Michaud noted that the absolute number of bank deals is not likely to surge this year because there are simply far fewer banks today than just a few years ago. Amid ongoing consolidation, he said, the industry consists of roughly 25% fewer banking companies than it did prior to the 2008 financial crisis. Simple math points to fewer potential sellers, leaving buyers to swim in a smaller pool.
But Michaud said many buyers are better equipped this year than last to pursue deals, and better positioned to go after prized targets, because their stocks soared on investor optimism following the November 2016 presidential election. The market embraced now-President Donald Trump's plans for lower corporate taxes and deregulation, viewing both as particularly positive catalysts for banks. Federal Reserve policymakers, too, have infused confidence into the banking industry. Fed officials last month lifted their benchmark interest rate and, at the same time, suggested they could follow that move with up to three more rate hikes this year. When rates rise, asset-sensitive banks often earn more interest income on their lending, bolstering their profitability.
Against that backdrop, the SNL U.S. Bank index has advanced more than 20% since Election Day. With their stock prices up, buyers have stronger currencies with which to make bids, and this should make it more likely for them to meet the expectations of coveted sellers. More big sellers would lead to higher deal values this year, Michaud said.
He pointed to Pinnacle Financial Partners Inc.'s nearly $1.9 billion planned buyout of BNC Bancorp as an example. The deal was valued at roughly 271% of tangible book. The average value for deals in 2016 was well under 200% of tangible book. BNC has more than $7 billion in assets and will boost Pinnacle's size by roughly two thirds. The vast majority of sellers in recent years have been under $1 billion in assets.
To be sure, if rates continue climbing, and if banks and their commercial customers do get the benefit of lower taxes and fewer regulations under Trump, many banks that now consider themselves potential sellers may step back from the deal arena and try, independently, to capitalize on a more favorable operating environment.
But industry insiders at the conference noted that the Fed for years talked up rate increases and, to date, has not moved more than once in any given year on that front since the crisis. Additionally, major change in Washington often takes several months, if not years, to materialize, and even when change does develop, it can take even more time for businesses to benefit.
For instance, as banking lawyer Gary Bronstein of the firm Kilpatrick Townsend and Stockton put it at the conference, if Trump and a Republican-controlled Congress repeal aspects of the Dodd-Frank Act, it likely will take a couple years for front-line regulators to fully retool how they approach their jobs.

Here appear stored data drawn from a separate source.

Relaxed structures: P63/mcm Y5Si3(10-10) on C2/m Ni3Sn4(001)

2 cells of Y5Si3(10-10) on 4 of Ni3Sn4(001), with [1-210] along [010]; the film is strained by −4.2% and −4.9% in the plane and +2.3% along its normal. The learned potential PET-MAD placed the film on the substrate, for up to three pairs of terminations. DFT then relaxed up to 6 Å on each side of the interface, with the rest of the substrate held and the rest of the film rigid, and the same atoms of each slab alone.

The interface (36 Ni, 24 Si, 48 Sn and 40 Y atoms), relaxed in r2SCAN+rVV10:
148
Lattice="-8.0812 0 0 0 -12.1352 0 0 0 43.2" pbc="T T F"
Ni -4.041 -11.572 7.542
Ni 0 -11.572 7.542
Sn -6.061 -9.985 7.455
Sn -2.021 -9.985 7.455
Ni -6.061 -5.504 7.542
Ni -2.021 -5.504 7.542
Sn -4.041 -3.917 7.455
Sn 0 -3.917 7.455
Sn -4.042 -7.096 7.914
Sn -0.002 -7.096 7.914
Sn -6.063 -1.028 7.914
Sn -2.022 -1.028 7.914
Ni -4.042 -9.399 8.963
Ni -0.001 -9.399 8.963
Ni -6.062 -3.331 8.963
Ni -2.022 -3.331 8.963
Sn -4.04 -11.771 9.989
Sn 0 -11.771 9.989
Sn -6.061 -5.703 9.989
Sn -2.02 -5.703 9.989
Sn -6.062 -8.942 10.512
Sn -2.021 -8.942 10.512
Sn -4.041 -2.874 10.512
Sn -0.001 -2.874 10.512
Ni -4.04 -7.268 10.679
Ni 0 -7.268 10.679
Ni -6.061 -1.2 10.679
Ni -2.02 -1.2 10.679
Ni -6.061 -6.859 12.312
Ni -2.02 -6.859 12.312
Ni -4.041 -0.791 12.312
Ni 0 -0.791 12.312
Sn -6.061 -11.22 12.428
Sn -2.02 -11.22 12.428
Sn -4.041 -5.152 12.428
Sn 0 -5.152 12.428
Sn -4.041 -8.427 13.059
Sn 0 -8.427 13.059
Sn -6.061 -2.36 13.059
Sn -2.02 -2.36 13.059
Ni -4.041 -10.773 14.001
Ni 0 -10.773 14.001
Ni -6.061 -4.705 14.001
Ni -2.02 -4.705 14.001
Sn -6.061 -7.05 14.942
Sn -2.02 -7.05 14.942
Sn -4.041 -0.982 14.942
Sn 0 -0.982 14.942
Sn -6.061 -10.325 15.574
Sn -2.02 -10.325 15.574
Sn -4.041 -4.258 15.574
Sn 0 -4.258 15.574
Ni -4.041 -8.619 15.689
Ni 0 -8.619 15.689
Ni -6.061 -2.551 15.689
Ni -2.02 -2.551 15.689
Ni -8.071 -2.184 17.348
Ni -4.039 -2.094 17.313
Ni -6.089 -8.227 17.363
Ni -1.98 -8.2 17.361
Sn -6.056 -0.463 17.442
Sn -4.106 -6.56 17.484
Sn -0.021 -6.517 17.52
Sn -1.92 -0.465 17.456
Sn -6.037 -3.763 17.914
Sn -3.967 -9.777 17.982
Sn -2.1 -3.667 18.071
Sn -8.044 -9.789 18.173
Ni -3.893 -12.124 18.915
Ni -2.142 -6.036 18.967
Ni -6.14 -6.084 19.135
Ni -8.015 -0.001 19.068
Sn -5.91 -8.466 19.982
Sn -1.858 -8.345 20.004
Sn -0.122 -2.366 20.045
Sn -4.229 -2.248 20.001
Sn -5.854 -11.585 20.331
Ni -6.195 -3.975 20.328
Ni -3.771 -9.993 20.485
Sn -0.29 -5.329 20.564
Ni -2.344 -3.847 20.648
Sn -1.9 -11.706 20.668
Sn -4.103 -5.715 20.701
Ni -7.993 -9.813 21.245
Y -7.083 -7.092 22.509
Y -7.392 -0.623 22.56
Y -5.374 -3.654 22.71
Y -5.193 -9.941 22.753
Y -2.397 -2.106 22.831
Y -2.329 -8.264 23.033
Y -1.933 -5.156 23.267
Y -2.121 -11.295 23.653
Si -7.856 -9.718 23.65
Si -4.603 -6.583 23.748
Si -4.763 -0.647 23.747
Si -7.954 -3.232 23.977
Si -0.616 -6.884 25.218
Si -3.787 -3.804 25.24
Si -0.588 -1.057 25.214
Si -3.801 -9.763 25.369
Y -6.387 -11.309 25.708
Y -6.428 -5.21 25.652
Y -6.15 -8.244 25.757
Y -6.081 -2.192 25.87
Y -1.208 -9.621 26.427
Y -3.192 -6.684 26.367
Y -3.195 -0.657 26.41
Y -1.273 -3.676 26.475
Si -7.111 -9.777 28.239
Y -4.17 -9.775 28.239
Si -5.387 -6.726 28.24
Y -0.246 -6.734 28.241
Si -7.111 -3.709 28.239
Y -4.17 -3.708 28.239
Si -5.387 -0.658 28.24
Y -0.246 -0.666 28.241
Y -1.214 -9.769 30.069
Y -3.202 -6.742 30.07
Y -1.214 -3.702 30.069
Y -3.202 -0.675 30.07
Y -6.247 -11.288 30.745
Y -6.249 -8.253 30.741
Y -6.247 -5.221 30.745
Y -6.249 -2.186 30.741
Si -3.79 -9.769 31.14
Si -0.625 -6.738 31.14
Si -3.79 -3.702 31.14
Si -0.625 -0.67 31.14
Si -7.832 -9.774 32.864
Si -4.667 -6.737 32.867
Si -7.832 -3.706 32.864
Si -4.667 -0.669 32.867
Y -2.208 -11.291 33.175
Y -2.209 -8.255 33.179
Y -2.208 -5.223 33.175
Y -2.209 -2.187 33.179
Y -5.254 -9.772 33.836
Y -7.246 -6.74 33.84
Y -5.254 -3.704 33.836
Y -7.246 -0.673 33.84
Si -3.215 -9.776 35.621
Si -1.208 -6.741 35.622
Si -3.215 -3.708 35.621
Si -1.208 -0.674 35.622
Y -0.432 -9.769 35.784
Y -3.989 -6.737 35.79
Y -0.432 -3.702 35.784
Y -3.989 -0.669 35.79

The strained slab of P63/mcm Y5Si3(10-10) alone (24 Si and 40 Y atoms), relaxed in r2SCAN+rVV10:
64
Lattice="-8.0812 0 0 0 -12.1352 0 0 0 26.88" pbc="T T F"
Y -5.125 -9.787 6.892
Y -7.29 -6.753 6.891
Y -5.124 -3.72 6.891
Y -7.288 -0.686 6.892
Y -2.167 -11.306 7.493
Y -2.167 -8.272 7.479
Y -2.168 -5.239 7.5
Y -2.164 -2.205 7.48
Si -7.733 -9.787 7.78
Si -4.683 -6.759 7.781
Si -7.731 -3.72 7.78
Si -4.681 -0.692 7.781
Si -3.732 -9.787 9.538
Si -0.599 -6.758 9.539
Si -3.732 -3.718 9.538
Si -0.599 -0.689 9.539
Y -6.206 -11.306 9.907
Y -6.207 -8.272 9.919
Y -6.205 -5.239 9.907
Y -6.207 -2.204 9.918
Y -1.151 -9.789 10.602
Y -3.18 -6.759 10.604
Y -1.151 -3.72 10.603
Y -3.181 -0.691 10.603
Si -7.069 -9.797 12.432
Y -4.127 -9.795 12.432
Y -0.204 -6.753 12.435
Si -5.344 -6.745 12.433
Si -7.069 -3.729 12.432
Y -4.127 -3.727 12.432
Si -5.344 -0.678 12.433
Y -0.204 -0.686 12.435
Y -1.171 -9.789 14.262
Y -3.16 -6.762 14.263
Y -1.171 -3.722 14.262
Y -3.16 -0.695 14.263
Y -6.205 -11.308 14.938
Y -6.206 -8.273 14.935
Y -6.205 -5.24 14.938
Y -6.206 -2.206 14.935
Si -3.748 -9.789 15.333
Si -0.583 -6.758 15.334
Si -3.748 -3.722 15.333
Si -0.583 -0.69 15.334
Si -7.789 -9.793 17.057
Si -4.625 -6.757 17.061
Si -7.789 -3.726 17.057
Si -4.625 -0.689 17.061
Y -2.166 -11.31 17.369
Y -2.166 -8.275 17.373
Y -2.166 -5.243 17.369
Y -2.166 -2.207 17.373
Y -5.212 -9.792 18.029
Y -7.203 -6.76 18.033
Y -5.212 -3.724 18.029
Y -7.203 -0.693 18.033
Si -3.172 -9.796 19.815
Si -1.166 -6.761 19.816
Si -3.172 -3.728 19.815
Si -1.166 -0.694 19.816
Y -0.39 -9.789 19.978
Y -3.947 -6.757 19.984
Y -0.39 -3.722 19.978
Y -3.947 -0.689 19.984

The interface (36 Ni, 24 Si, 48 Sn and 40 Y atoms), relaxed in r2SCAN+rVV10:
148
Lattice="-8.0812 0 0 0 -12.1352 0 0 0 43.2" pbc="T T F"
Ni -4.041 -11.572 7.638
Ni 0 -11.572 7.638
Sn -6.061 -9.985 7.551
Sn -2.021 -9.985 7.551
Ni -6.061 -5.504 7.638
Ni -2.021 -5.504 7.638
Sn -4.041 -3.917 7.551
Sn 0 -3.917 7.551
Sn -4.042 -7.096 8.01
Sn -0.002 -7.096 8.01
Sn -6.063 -1.028 8.01
Sn -2.022 -1.028 8.01
Ni -4.042 -9.399 9.059
Ni -0.001 -9.399 9.059
Ni -6.062 -3.331 9.059
Ni -2.022 -3.331 9.059
Sn -4.04 -11.771 10.085
Sn 0 -11.771 10.085
Sn -6.061 -5.703 10.085
Sn -2.02 -5.703 10.085
Sn -6.062 -8.942 10.608
Sn -2.021 -8.942 10.608
Sn -4.041 -2.874 10.608
Sn -0.001 -2.874 10.608
Ni -4.04 -7.268 10.775
Ni 0 -7.268 10.775
Ni -6.061 -1.2 10.775
Ni -2.02 -1.2 10.775
Ni -6.061 -6.859 12.408
Ni -2.02 -6.859 12.408
Ni -4.041 -0.791 12.408
Ni 0 -0.791 12.408
Sn -6.061 -11.22 12.524
Sn -2.02 -11.22 12.524
Sn -4.041 -5.152 12.524
Sn 0 -5.152 12.524
Sn -4.041 -8.427 13.155
Sn 0 -8.427 13.155
Sn -6.061 -2.36 13.155
Sn -2.02 -2.36 13.155
Ni -4.041 -10.773 14.097
Ni 0 -10.773 14.097
Ni -6.061 -4.705 14.097
Ni -2.02 -4.705 14.097
Sn -6.061 -7.05 15.038
Sn -2.02 -7.05 15.038
Sn -4.041 -0.982 15.038
Sn 0 -0.982 15.038
Sn -6.061 -10.325 15.67
Sn -2.02 -10.325 15.67
Sn -4.041 -4.258 15.67
Sn 0 -4.258 15.67
Ni -4.041 -8.619 15.785
Ni 0 -8.619 15.785
Ni -6.061 -2.551 15.785
Ni -2.02 -2.551 15.785
Ni -2.032 -8.181 17.435
Ni -8.063 -2.157 17.434
Ni -4.043 -2.138 17.393
Ni -6.084 -8.234 17.508
Sn -8.066 -6.52 17.528
Sn -4.082 -6.54 17.491
Sn -6.076 -0.469 17.479
Sn -2.001 -0.459 17.509
Sn -6.031 -3.73 18.148
Sn -4.06 -9.766 18.174
Sn -0.046 -9.718 18.239
Sn -2.016 -3.645 18.174
Ni -4.038 -12.132 18.974
Ni -2.01 -6.032 19.009
Ni -0.021 -12.129 19.075
Ni -6.081 -6.082 19.128
Sn -2.216 -8.313 20.133
Sn -7.954 -2.326 20.116
Sn -4.076 -2.261 20.053
Sn -6.018 -8.371 20.292
Sn -6.075 -11.47 20.379
Sn -3.946 -5.571 20.473
Sn -2.059 -11.799 20.613
Sn -0.102 -5.423 20.563
Ni -4.013 -10.057 20.8
Ni -0.237 -9.94 20.842
Ni -5.933 -3.952 20.782
Ni -2.035 -3.722 20.763
Si -1.575 -2.284 22.502
Si -1.243 -8.518 22.604
Si -4.651 -11.401 22.658
Si -4.839 -5.013 22.775
Y -7.331 -0.65 22.788
Y -6.992 -6.811 22.929
Y -7.33 -3.736 23.142
Y -6.913 -9.837 23.19
Y -4.037 -8.345 23.23
Y -2.06 -5.405 23.272
Y -4.205 -2.248 23.289
Y -2.061 -11.243 23.603
Si -7.96 -11.424 25.443
Y -5 -11.414 25.434
Y -1.143 -8.276 25.399
Si -6.216 -8.217 25.436
Si -8.011 -5.38 25.406
Y -1.213 -2.206 25.395
Si -6.289 -2.142 25.38
Y -4.998 -5.274 25.475
Y -4.074 -8.331 27.218
Y -2.057 -5.264 27.238
Y -4.108 -2.227 27.234
Y -2.052 -11.335 27.274
Y -7.119 -9.823 27.9
Y -7.117 -6.79 27.904
Y -7.119 -3.756 27.9
Y -7.117 -0.723 27.904
Si -4.655 -11.337 28.324
Si -1.5 -8.31 28.324
Si -4.655 -5.269 28.324
Si -1.5 -2.242 28.324
Si -0.618 -11.341 29.947
Si -0.618 -5.273 29.947
Si -5.538 -8.309 29.951
Si -5.538 -2.241 29.951
Y -3.078 -9.825 30.375
Y -3.08 -6.791 30.369
Y -3.078 -3.757 30.375
Y -3.08 -0.724 30.369
Y -6.125 -11.341 31.038
Y -0.035 -8.31 31.04
Y -6.125 -5.273 31.038
Y -0.035 -2.243 31.04
Y -0.985 -11.348 32.839
Y -5.177 -8.307 32.843
Y -0.985 -5.281 32.839
Y -5.177 -2.239 32.843
Si -3.983 -11.343 32.885
Si -2.18 -8.304 32.885
Si -3.983 -5.276 32.885
Si -2.18 -2.237 32.885
Y -6.141 -11.345 34.855
Y -0.021 -8.312 34.855
Y -6.141 -5.277 34.855
Y -0.021 -2.244 34.855
Y -3.08 -9.823 35.323
Y -3.082 -6.791 35.329
Y -3.08 -3.755 35.323
Y -3.082 -0.724 35.329
Si -0.73 -11.345 35.678
Si -5.435 -8.308 35.683
Si -0.73 -5.277 35.678
Si -5.435 -2.241 35.683

The strained slab of P63/mcm Y5Si3(10-10) alone (24 Si and 40 Y atoms), relaxed in r2SCAN+rVV10:
64
Lattice="-8.0812 0 0 0 -12.1352 0 0 0 26.88" pbc="T T F"
Si -4.782 -11.337 6.884
Si -1.401 -8.304 6.884
Si -4.782 -5.269 6.884
Si -1.401 -2.236 6.884
Y -7.128 -9.814 7.279
Y -7.137 -6.781 7.272
Y -7.128 -3.747 7.279
Y -7.137 -0.714 7.272
Y -2.093 -11.329 7.716
Y -4.091 -8.295 7.716
Y -2.093 -5.261 7.716
Y -4.091 -2.227 7.716
Si -8.004 -11.334 9.714
Y -5.015 -11.334 9.712
Si -6.26 -8.294 9.714
Y -1.169 -8.297 9.712
Si -8.004 -5.266 9.714
Y -5.015 -5.266 9.712
Si -6.26 -2.227 9.714
Y -1.169 -2.23 9.712
Y -2.082 -11.332 11.524
Y -4.102 -8.299 11.524
Y -2.082 -5.264 11.524
Y -4.102 -2.231 11.524
Y -7.133 -9.814 12.203
Y -7.131 -6.781 12.207
Y -7.133 -3.746 12.203
Y -7.131 -0.714 12.207
Si -4.669 -11.327 12.628
Si -1.513 -8.3 12.627
Si -4.669 -5.26 12.628
Si -1.513 -2.233 12.627
Si -0.632 -11.331 14.25
Si -5.552 -8.3 14.255
Si -0.632 -5.264 14.25
Si -5.552 -2.232 14.255
Y -3.091 -9.815 14.678
Y -3.093 -6.782 14.672
Y -3.091 -3.748 14.678
Y -3.093 -0.715 14.672
Y -6.138 -11.331 15.341
Y -0.048 -8.301 15.344
Y -6.138 -5.264 15.341
Y -0.048 -2.233 15.344
Y -0.999 -11.339 17.143
Y -5.19 -8.297 17.147
Y -0.999 -5.271 17.143
Y -5.19 -2.23 17.147
Si -3.996 -11.334 17.189
Si -2.193 -8.295 17.189
Si -3.996 -5.266 17.189
Si -2.193 -2.227 17.189
Y -6.154 -11.335 19.158
Y -0.035 -8.303 19.158
Y -6.154 -5.268 19.158
Y -0.035 -2.235 19.158
Y -3.094 -9.813 19.627
Y -3.096 -6.782 19.633
Y -3.094 -3.746 19.627
Y -3.096 -0.714 19.633
Si -0.743 -11.335 19.981
Si -5.448 -8.299 19.986
Si -0.743 -5.268 19.981
Si -5.448 -2.232 19.986

The interface (36 Ni, 24 Si, 48 Sn and 40 Y atoms), relaxed in r2SCAN+rVV10:
148
Lattice="-8.0812 0 0 0 -12.1352 0 0 0 43.2" pbc="T T F"
Sn -6.061 -9.985 7.494
Sn -2.021 -9.985 7.494
Sn -4.041 -3.917 7.494
Sn 0 -3.917 7.494
Ni -4.041 -11.572 7.581
Ni 0 -11.572 7.581
Ni -6.061 -5.504 7.581
Ni -2.021 -5.504 7.581
Sn -4.042 -7.096 7.953
Sn -0.002 -7.096 7.953
Sn -6.063 -1.028 7.953
Sn -2.022 -1.028 7.953
Ni -4.042 -9.399 9.003
Ni -0.001 -9.399 9.003
Ni -6.062 -3.331 9.003
Ni -2.022 -3.331 9.003
Sn -4.04 -11.771 10.028
Sn 0 -11.771 10.028
Sn -6.061 -5.703 10.028
Sn -2.02 -5.703 10.028
Sn -6.062 -8.942 10.552
Sn -2.021 -8.942 10.552
Sn -4.041 -2.874 10.552
Sn -0.001 -2.874 10.552
Ni -4.04 -7.268 10.719
Ni 0 -7.268 10.719
Ni -6.061 -1.2 10.719
Ni -2.02 -1.2 10.719
Ni -6.061 -6.859 12.352
Ni -2.02 -6.859 12.352
Ni -4.041 -0.791 12.352
Ni 0 -0.791 12.352
Sn -6.061 -11.22 12.467
Sn -2.02 -11.22 12.467
Sn -4.041 -5.152 12.467
Sn 0 -5.152 12.467
Sn -4.041 -8.427 13.099
Sn 0 -8.427 13.099
Sn -6.061 -2.36 13.099
Sn -2.02 -2.36 13.099
Ni -4.041 -10.773 14.04
Ni 0 -10.773 14.04
Ni -6.061 -4.705 14.04
Ni -2.02 -4.705 14.04
Sn -6.061 -7.05 14.981
Sn -2.02 -7.05 14.981
Sn -4.041 -0.982 14.981
Sn 0 -0.982 14.981
Sn -6.061 -10.325 15.613
Sn -2.02 -10.325 15.613
Sn -4.041 -4.258 15.613
Sn 0 -4.258 15.613
Ni -4.041 -8.619 15.728
Ni 0 -8.619 15.728
Ni -6.061 -2.551 15.728
Ni -2.02 -2.551 15.728
Ni -6.095 -8.213 17.394
Ni -1.98 -8.23 17.4
Ni -8.077 -2.137 17.379
Ni -4.026 -2.112 17.359
Sn -4.047 -6.572 17.492
Sn -0.002 -6.539 17.497
Sn -6.096 -0.452 17.555
Sn -1.941 -0.455 17.568
Sn -4.028 -9.826 17.883
Sn -2.042 -3.738 18.047
Sn -6.034 -3.673 18.085
Sn -8.072 -9.756 18.275
Ni -6.085 -6.059 19.029
Ni -2.021 -6.117 19.027
Ni -3.988 -0.015 18.989
Ni -8.06 -12.108 19.298
Sn -3.986 -2.281 20.032
Sn -5.943 -8.377 20.139
Sn -0.069 -2.381 20.073
Sn -2.004 -8.414 20.205
Ni -4.003 -10.038 20.259
Sn -4.045 -5.758 20.545
Sn -0.038 -5.345 20.538
Ni -2.101 -3.959 20.583
Ni -5.997 -3.938 20.594
Sn -5.88 -11.676 20.692
Sn -2.108 -11.61 20.82
Ni -7.956 -9.967 20.944
Y -7.942 -7.447 22.557
Y -3.894 -9.593 22.707
Y -3.855 -3.761 22.735
Si -6.61 -3.187 22.662
Y -8.03 -0.597 22.651
Si -5.04 -6.839 22.905
Si -5.215 -1.107 22.862
Si -6.805 -10.055 22.964
Y -0.798 -3.826 24.469
Y -0.887 -9.939 24.641
Y -2.962 -0.779 24.602
Y -2.897 -6.821 24.652
Y -5.903 -8.375 25.244
Y -5.949 -5.322 25.182
Y -5.927 -11.421 25.296
Y -5.962 -2.304 25.342
Si -0.299 -6.867 25.561
Si -3.386 -3.806 25.611
Si -0.378 -0.796 25.597
Si -3.458 -9.904 25.654
Si -7.507 -9.885 27.308
Si -4.342 -6.83 27.293
Si -7.51 -3.853 27.277
Si -4.335 -0.792 27.309
Y -1.881 -11.409 27.706
Y -1.878 -8.375 27.712
Y -1.881 -5.342 27.706
Y -1.878 -2.307 27.712
Y -4.926 -9.89 28.382
Y -6.913 -6.859 28.384
Y -4.926 -3.823 28.382
Y -6.913 -0.792 28.384
Y -7.881 -9.896 30.21
Si -2.741 -9.897 30.211
Y -3.958 -6.854 30.213
Si -1.017 -6.846 30.212
Y -7.881 -3.828 30.21
Si -2.741 -3.83 30.211
Y -3.958 -0.786 30.213
Si -1.017 -0.778 30.212
Y -4.927 -9.891 32.02
Y -6.911 -6.861 32.02
Y -4.927 -3.824 32.02
Y -6.911 -0.793 32.02
Y -1.875 -11.407 32.7
Y -1.879 -8.373 32.691
Y -1.875 -5.339 32.7
Y -1.879 -2.305 32.691
Si -7.494 -9.887 33.138
Si -4.344 -6.856 33.139
Si -7.494 -3.819 33.138
Si -4.344 -0.788 33.139
Si -3.429 -9.891 34.822
Si -0.331 -6.859 34.82
Si -3.429 -3.823 34.822
Si -0.331 -0.791 34.82
Y -5.92 -11.406 35.132
Y -5.92 -8.372 35.138
Y -5.92 -5.338 35.132
Y -5.92 -2.305 35.138
Y -0.822 -9.885 35.746
Y -2.935 -6.852 35.745
Y -0.822 -3.818 35.746
Y -2.935 -0.784 35.745

The strained slab of P63/mcm Y5Si3(10-10) alone (24 Si and 40 Y atoms), relaxed in r2SCAN+rVV10:
64
Lattice="-8.0812 0 0 0 -12.1352 0 0 0 26.88" pbc="T T F"
Y -4.025 -9.629 6.861
Y -7.749 -7.125 6.861
Y -3.915 -3.98 6.897
Y -7.858 -0.634 6.897
Si -6.804 -9.897 7.124
Si -4.97 -6.855 7.123
Si -6.629 -3.294 7.116
Si -5.143 -1.32 7.116
Y -0.869 -9.931 8.814
Y -2.823 -6.82 8.813
Y -0.776 -3.77 8.769
Y -2.916 -0.845 8.77
Y -5.89 -11.433 9.429
Y -5.883 -5.318 9.426
Y -5.886 -8.375 9.573
Si -3.448 -9.911 9.804
Si -0.244 -6.839 9.804
Si -3.368 -3.845 9.799
Y -5.886 -2.308 9.762
Si -0.323 -0.77 9.799
Si -7.473 -9.92 11.527
Si -4.3 -6.83 11.527
Si -7.487 -3.884 11.539
Si -4.286 -0.733 11.54
Y -1.846 -11.409 11.931
Y -1.844 -8.375 11.937
Y -1.846 -5.341 11.931
Y -1.844 -2.307 11.937
Y -4.892 -9.89 12.607
Y -6.879 -6.859 12.609
Y -4.892 -3.822 12.607
Y -6.879 -0.791 12.609
Y -7.847 -9.895 14.435
Si -2.707 -9.897 14.435
Y -3.924 -6.854 14.438
Si -0.983 -6.845 14.436
Y -7.847 -3.828 14.435
Si -2.707 -3.829 14.435
Y -3.924 -0.786 14.438
Si -0.983 -0.778 14.436
Y -4.893 -9.891 16.245
Y -6.877 -6.86 16.245
Y -4.893 -3.823 16.245
Y -6.877 -0.793 16.245
Y -1.841 -11.407 16.925
Y -1.845 -8.373 16.916
Y -1.841 -5.339 16.925
Y -1.845 -2.305 16.916
Si -7.46 -9.886 17.363
Si -4.31 -6.855 17.364
Si -7.46 -3.819 17.363
Si -4.31 -0.788 17.364
Si -3.394 -9.89 19.047
Si -0.297 -6.859 19.044
Si -3.394 -3.823 19.047
Si -0.297 -0.791 19.044
Y -5.886 -11.406 19.356
Y -5.886 -8.372 19.363
Y -5.886 -5.338 19.356
Y -5.886 -2.304 19.363
Y -0.788 -9.885 19.971
Y -2.901 -6.852 19.97
Y -0.788 -3.817 19.971
Y -2.901 -0.784 19.97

Many banks that entered 2017 thinking about selling, he and others said at the conference, may not want to wait and see what happens. They likely instead will choose to take advantage of buyers' lofty stocks to try to ensure they make a positive move for shareholders.
Speakers at the conference also noted that several other motivations to sell remain front and center. Many banks have aging management teams as well as prominent investors who are nearing retirement themselves. Many bank boards are likely to view partnering with a bigger bank that has a deep management bench as a wise succession plan, and in doing so, enable their aging shareholders to cash out.
Additionally, banks in coming years will have to deal with a new accounting rule that requires lenders to forecast and reserve for all losses for the lifetime of loans, at origination, as opposed to dealing with such losses as they emerge. The change will require banks to gather much more data in order to make decent forecasts, and the added cost of doing this likely will motivate some to sell, Rick Childs, a partner at consultancy Crowe Horwath LLP, said at the conference. For community banks, in particular, the new rule known as CECL "will be very difficult."